Archive for February, 2010

Munich: Day 146

Sorry for the extended absence. I’m moving! The bundt pan and pasta machine are in Berlin already, and I am still here.

I thought I would tell you about some tomato sauces. When we were little Lucy and I used to beg our mother to buy Ragu brand sauce that came in a jar. I don’t know why, but we considered it a serious treat, on par with the Martinelli’s apple juice that came in the apple-shaped jug, and Quaker peanut butter chocolate chip granola bars. I cannot explain this. We loved it.

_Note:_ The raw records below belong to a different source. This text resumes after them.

{"compound": "BaAgP", "space_group": "P63/mmc", "method": "MACE-MPA-0 (machine-learned potential)", "average volume per atom [Å^3/atom]": 26.3, "experiment": "volume 25.76 Å³/atom (diffraction)"}
{"compound": "CaRuO3", "space_group": "Cmcm", "method": "r²SCAN", "elastic-constant Debye temperature TD [K]": 599.1, "experiment": "Debye temperature 607 K (polycrystal, calorimetric, low-temperature heat capacity)"}
{"compound": "Zn2SnSiN4", "space_group": "I-4", "system": "-2% biaxial strain in the (001) plane", "method": "r2SCAN+D3(BJ)", "remark": "without LO-TO splitting", "maximum zone-center phonon frequency (no LO-TO splitting) [cm⁻¹]": 822}
{"compound": "Sr2AuO4", "space_group": "I4/mmm, tetragonal", "method": "GGA-PBEsol", "B0 [GPa]": 122}
{"compound": "KBa2InBr6", "space_group": "R3", "method": "HSE", "average volume per atom [Å^3/atom]": 43.5}
{"compound": "Cu2SnTe3", "space_group": "Imm2, orthorhombic", "system": "+2% biaxial strain in the (010) plane", "method": "r²SCAN", "calculated energy gap [eV]": 0.00}
{"compound": "Cs2RbAlF6", "space_group": "Fm-3m", "method": "SCAN+rVV10", "calculated minimum direct band gap [eV]": 7.744}
{"compound": "Sr4Te3", "space_group": "R-3m", "system": "at 1.5 GPa", "method": "HSE", "average volume per atom [Å^3/atom]": 39.2}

First-principles data

## (0001) hexagonal tantalum disilicide surface, 6.6 Å film
DFT (PBE) results
near-Fermi-level density of states (DOS, window half-width ≈ 0.2 eV): 0.885 states/eV per atom

## (110) YVRu2 surface in P4/mmm, No. 123, 4.4 Å film
DFT (PBEsol) results
near-Fermi-level density of states (DOS, window half-width ≈ 0.2 eV): 0.812 states/eV per atom

## Mg5S4Te in R-3m
MACE-MPA-0 (machine-learned potential) results
formation enthalpy: -1.26 eV per atom

## α-quartz SiO2 in P3121
HSE06@PBE results
calculated maximum bandgap in the neighbourhood of the Fermi energy: 7.544 eV
calculated highest occupied to lowest unoccupied eigenvalue gap: 7.544 eV
observed: band gap 9.0 eV (quartz, approximate)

Simulation summary

trigonal Ga6N2P3As (No. 156)
functional: MACE-MPA-0 (machine-learned potential)
V/N: 18.1 Å³/atom

trigonal Ba3Ga3Ge2SbO14 (No. 150)
functional: HSE06
V/N: 14.6 Å³/atom

rhombohedral tungsten tantalum vanadium carbide (W2TaVC4) (No. 166)
functional: HSE06
V/N: 10.1 Å³/atom

tetragonal Ta-Nb-Cu-Ru compound TaNbCu3Ru3 (No. 99)
functional: HSE06
V/N: 14.1 Å³/atom

tetragonal NaPbTeF (No. 129), external pressure of 6 GPa
functional: PBEsol
V/N: 21.3 Å³/atom

BAl3N3P (Amm2)
functional: PET-OMat-S (machine-learned potential)
V/N: 11.3 Å³/atom

triclinic bismuth tin selenide (Bi2SnSe5) (No. 1)
functional: optB88-vdW
V/N: 34.3 Å³/atom

elpasolite Cs2LiLuCl6
functional: optB88-vdW
V/N: 27.8 Å³/atom

wolframite InTaO4 (P2/c), +1% biaxial strain in the (001) plane
functional: HSE06
V/N: 12.2 Å³/atom
lab value: unstrained InTaO4 (P2/c): volume 11.98 Å³/atom (diffraction)

dolomite-type SrMgC2O6, -2% (0001) biaxial strain
functional: SevenNet-l3i5 (machine-learned potential)
V/N: 11.7 Å³/atom

palmierite-type Sr3V2O8, -2.4% (0001) biaxial strain
functional: PBEsol
V/N: 13.4 Å³/atom
lab value: unstrained Sr3V2O8 (R-3m): volume 14.10 Å³/atom (diffraction)

tetragonal Pt-Ni-Co compound PtNi2Co3 (No. 123)
functional: MACE-MPA-0 (machine-learned potential)
V/N: 11.9 Å³/atom

orthorhombic molybdenum germanide (MoGe) (No. 63)
functional: PET-OMat-S (machine-learned potential)
V/N: 15.7 Å³/atom

monoclinic CuAlSeS (No. 9)
functional: r2SCAN+SOC
V/N: 19.9 Å³/atom

tetragonal Co3NiTe4O4 (No. 107)
functional: PBEsol
V/N: 17.3 Å³/atom

L12 Fe3Pt (Pm-3m), -2.4% biaxial strain in the (110) plane
functional: PBEsol
V/N: 12.1 Å³/atom
lab value: unstrained Fe3Pt (Pm-3m): volume 14.49 Å³/atom (diffraction)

compound	symmetry	theory	remark	p-type doping limit above the VBM [eV]	n-type doping limit below the CBM [eV]
O3-NaRhO2	-	r²SCAN with HSE06 band edges	only lower bounds	-2.42	1.08
trigonal Mg3Sb2	-	r²SCAN+rVV10 with HSE06 band edges	-	-0.51	-0.31
Ag2InAlO4	P-3m1	r²SCAN with HSE06 band edges	only lower bounds	-0.53	0.31
Sc2Te3	Fddd	r²SCAN+rVV10 with HSE06 band edges	-	-0.33	-0.63
skutterudite Rh2Ge3Se3	-	r²SCAN with HSE06 band edges	-	-0.98	0.21
AgCu3O2	R-3m	r²SCAN with HSE06 band edges	only lower bounds	-0.14	0.47
Cd3TeS2	Fdd2	r²SCAN+rVV10 with HSE06 band edges	-	-0.06	-0.64
Ca2Al2Sn2O9	Pbcn	r²SCAN with HSE06 band edges	-	1.12	0.14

But spaghetti sauce was one of the first things I learned to make, and it’s a lot cheaper to make it than to buy the bottled version. So I used to make it the same way, always: a little butter, a little olive oil. A couple of cloves of garlic, some rosemary, some fennel seed, pepper flakes, and a big can of whole peeled tomatoes. Some people used to eat the tomato chunks and leave the spaghetti behind. When I started buying alcohol got more adventurous, I’d add a glug of red wine, maybe a half teaspoon of sugar. Salt and pepper, too, obviously.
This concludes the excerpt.